I know I am not better than anyone else but the fact that I am losing my family and that my alcoholic husband has chosen to push me away now that he is in early recovery is really killing me. Now I have to share my 3 year old daughter. I didn't choose this. Why do I ever have to be without her? I will share because I wouldn't use her, but I hate him for doing this to me and our family. He just gets off so easy...running away while I am left to deal alone, and devastated, humiliated. He has taken so much of me and I have let him. I have this feeling in my gut and I am sick to my stomach. Why can he just do this to all of us with no consequences. He said in his early recovery he is realizing he never wanted to be married or have kids with me? My whole life was a lie? I really feel like I am hollow inside.

kittykitty 06-27-2011 04:02 PM

Hugs to you, i'm sorry you are going through all of this. God has a plan, and he's not telling, but I'm willing to bet that things will get better for you.

:hug:

rose68 06-27-2011 04:03 PM

Hugs to you. I have no words to make it better, but I will be praying for you and your little one.

Alone22 06-27-2011 04:34 PM

(((((hug))))) be kind to yourself. I agree with kitty, better things are coming your way.

justjo 06-27-2011 04:42 PM

As you said, he is in early recovery. Now it is time for you to recover from all this hurt. Easy said hey? Its a hard road when all you have done is support someone and now you feel like youve been beaten around the head.
As easy as this sounds, try focussing on the positives and try not focussing on the negatives of your husband. When I put all my negative energy into bad thoughts, all it does is make me feel worse. I can ask why but there is no use in me trying analyse things I cant control or understand. I guess you need some kind of closure, so turn the page hun.
A new chapter in your life, with a beautiful daughter that you can focus on, you are young with a great life ahead of you.

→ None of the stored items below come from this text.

Calculated properties

an InGaP2(112) [zincblende (110)]/magnesium germanium arsenide (110) stack was studied in r2SCAN+rVV10, where its work of separation equals 1.67 J m-2, its shortest interatomic distance across the interface equals 2.37 Å and its interface dipole energy equals 0.20 eV.
Within r2SCAN+rVV10 with HSE06 band edges, a tungsten mononitride (10-10) contact on barium antimonate (11-20) (remark: this method failed a lab check: a barrier's change between two metals on one substrate) is found to have an n-SBH of 1.46 eV and a p-SBH of 3.41 eV.
Within r2SCAN+rVV10 with HSE06 band edges, the germanium(110)/zinc thioaluminate (110) interface is found to have a valence band offset (Ge relative to ZnAl2S4) of 2.37 eV and a conduction band offset (Ge relative to ZnAl2S4) of -0.37 eV.
Within r2SCAN+rVV10 with dielectric-dependent hybrid r2SCAN band edges, the silver gallium sulfide (110)/gallium phosphide (110) interface (remark: this method missed its lab check) is found to have a valence band offset (AgGaS2 relative to GaP) of -0.48 eV and a conduction band offset (AgGaS2 relative to GaP) of -0.13 eV.
a film of Pd3Sn on silicon(100) was studied in r2SCAN with HSE06 band edges (remark: this method failed its lab check), where its n-SBH equals 0.55 eV and its p-SBH equals 0.57 eV.
bilayer PdI2O6 was studied in r2SCAN+rVV10 (remark: this method failed a lab check: normal stiffness), where its out-of-plane interlayer stiffness equals 147.0 GPa/nm.
Within r2SCAN+rVV10, potassium(110) bonded to baddeleyite-structured hafnium oxide (111) (remark: this method failed a lab check: a work of adhesion's change between two substrates) is found to have a work of separation of 0.37 J m-2, a min(W_sep, 2γ_metal) of 0.26 J m-2 and an angle of contact of 0 degrees.
a crystalline Ti3ZrN4 electrode on a-ZrO2, with 4.5 interfacial O atoms per nm² was studied in r2SCAN with HSE06 band edges (remark: a learned potential made the glass; doubtful), where its p-SBH equals 3.512 eV.
Within a dielectric-dependent hybrid with spin–orbit coupling, the interface of β-Ga2O3 with β-Al1.25In0.25Ga0.5O3 on β-Al0.25Ga1.75O3(010) (remark: this method failed a lab check: barrier for holes) is found to have a valence band offset (β-Ga2O3 relative to β-Al1.25In0.25Ga0.5O3) of 0.112 eV.
Cmc21 Ge2ON2(110) on Fd-3m ZnAl2O4(111) was studied in r2SCAN+rVV10, where its shortest interatomic distance across the interface equals 1.81 Å.
Within r2SCAN+rVV10, a cubic zinc sulfide (110)/bismuth ferrite (11-20) stack is found to have a work of separation of 1.06 J m-2, a shortest interatomic distance across the interface of 1.95 Å and an interface dipole potential of 1.29 eV.
Within r2SCAN+rVV10, a dinickel silicide (101)/aluminum phosphide (110) stack is found to have a shortest interatomic distance across the interface of 2.16 Å and an interface dipole potential of 0.18 eV.
Within r2SCAN with HSE06 band edges, a largely disordered Tl3Cr electrode on a-Al2O3, with 4.5 interfacial O atoms per nm² (remark: a learned potential made the glass; doubtful) is found to have a p-SBH of 3.514 eV.
Within r2SCAN+rVV10 with HSE06 band edges, the hexagonal cadmium selenide (11-20)/strontium molybdate (112) interface is found to have a valence band offset (CdSe relative to SrMoO4) of 2.38 eV and a conduction band offset (CdSe relative to SrMoO4) of -1.34 eV.
Within HSE06 with r2SCAN's spin-orbit shift, a bilayer with magnesium thioaluminate on top of antimonene is found to have a theoretical energy gap of antimonene of 1.466 eV and a theoretical energy gap of MgAl2S4 of 3.018 eV.
platinum(111) bonded to bixbyite-structured indium oxide (110) was studied in r2SCAN+rVV10, where its interlayer distance at the interface equals 2.00 Å.
Within r2SCAN with hybrid band edges, an a-Mg0.7Ta0.3O1.45/germanium stack (remark: a learned potential made the glass; this method failed its lab check) is found to have an electron barrier height of 2.639 eV and a hole barrier height of 2.986 eV.
a titanium disilicide (010) [Cmcm]/calcium sulfide (100) stack was studied in r2SCAN+rVV10, where its shortest interatomic distance across the interface equals 2.76 Å and its interface dipole potential equals 0.80 eV.
Within r2SCAN with HSE06 band edges, a film of vanadium dihydride on 6H-SiC(0001) (remark: this method failed its lab check) is found to have an n-SBH of 0.25 eV and a p-SBH of 2.65 eV.
a film of NiGa on 4H-SiC(000-1) was studied in r²SCAN, where its interface energy E_int equals 1.75 J m-2.
a CuIr electrode on a-SiO2 was studied in r2SCAN with HSE06 band edges (remark: a learned potential made the glass; doubtful), where its p-SBH equals 5.006 eV.
amorphous Nd0.6Sc0.4O1.29N0.14 on monolayer WSe2 was studied in r²SCAN (remark: a learned potential made the glass; this method failed its lab check), where its density of the dielectric equals 5.622 g/cm3 and its optical dielectric constant of the insulator equals 4.430.
crystalline Ir3Zr on amorphous ZrO2 with 2 O/nm² between them was studied in r²SCAN (remark: a learned potential made the glass), where its separated-electrode WF equals 4.449 eV and its unrelaxed work of separation equals 4.050 J m-2.
nickel monoaluminide (110) bonded to molybdenum diboride (01−12) was studied in r2SCAN+rVV10, where its work of separation equals 2.88 J m-2, its min(W_sep, 2γ_metal) equals 2.88 J m-2 and its interlayer distance at the interface equals 1.89 Å.
Within r²SCAN, a film of PdIn on 3C-SiC(110) is found to have an interface energy E_int of 1.82 J m-2.
Within r2SCAN+rVV10 with HSE06 band edges, a scandium monosilicide (111) contact on hexagonal cadmium selenide (11-20) (remark: this method failed a lab check: a barrier's change between two metals on one substrate) is found to have an n-SBH of -0.11 eV and a p-SBH of 1.56 eV.
Within r2SCAN+rVV10 with HSE06 band edges, Pnma GeS(100) on I-42d CuInSe2(110) is found to have a valence band offset (GeS relative to CuInSe2) of -0.06 eV and a conduction band offset (GeS relative to CuInSe2) of 0.88 eV.
Within r²SCAN, a Hf3La electrode on a-HfSiO4 (remark: a learned potential made the glass; this method failed a lab check: effective work function on HfO₂) is found to have an EWF of 3.747 eV.
Al replacing Ge or Si at the interface of SiO2 grown on Si0.75Ge0.25(001) (2D concentration of 0.83×10¹⁴ atoms per cm²) was studied in r²SCAN (remark: includes band bending; an idealized interface; this method failed its lab check), where its ΔV_dopant (electron energy, SiO2 − Si0.75Ge0.25) equals 0.44 eV.
Within r2SCAN with HSE06 band edges, a film of Y3Si5 on Cd2SeTe(001) (remark: this method failed a lab check: a barrier's change between two contacts on one III–V crystal; this method failed a lab check: a barrier's change between two nitrides or other such compounds on Si or Ge) is found to have an n-SBH of -0.23 eV and a p-SBH of 1.33 eV.
cobalt aluminide (110) bonded to rock salt-structured tantalum nitride (001) was studied in r2SCAN+rVV10, where its angle of contact equals 81 degrees and its interlayer distance at the interface equals 2.08 Å.
a copper zinc germanium selenide (001)/antimony trisulfide (100) stack was studied in r2SCAN+rVV10, where its work of separation equals 0.41 J m-2, its shortest interatomic distance across the interface equals 2.22 Å and its interface dipole potential equals 0.38 eV.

Its pretty damn scary to be on your own, I know, ive been there, it will get better, so keep posting all your thoughts, we understand.
JJ

wywriter 06-27-2011 04:49 PM

(((((hugs))))) Hope things get straightened out quickly, and I hope you have the ability to hire a good lawyer if it comes to it for your daughter. I lost custody of my son when he was 2 1/2, and before that I spent all day, every day with him. That was three years ago and I still am not at all used to this. Now he's with the person my ex cheated on me with all day every day, and every time he comes to visit he complains that no one ever plays with him (ex and his SO are both morbidly obese, they bought him a Wii so they "wouldn't have to let him play outside so much"). I wasn't able to afford a lawyer for the temporary hearing, and after that it was their lies about me, my dad and his side of the family siding with the ex, and the fact that my ex lives in the house my son was already used to. Praying for you in this very trying time.

Freedom1990 06-27-2011 05:23 PM

I know it seems he has no consequences now, but he will at some point. Every single thing we do has a consequence, whether it be positive or negative.

I'm so sorry you are hurting right now, I truly am. :hug:

bonami 06-27-2011 10:57 PM

sweetteewalls, I hope you are doing better today and I hope you were able to make it to the Al-Anon meeting that you mentioned in your other post? if so I pray that it helped you.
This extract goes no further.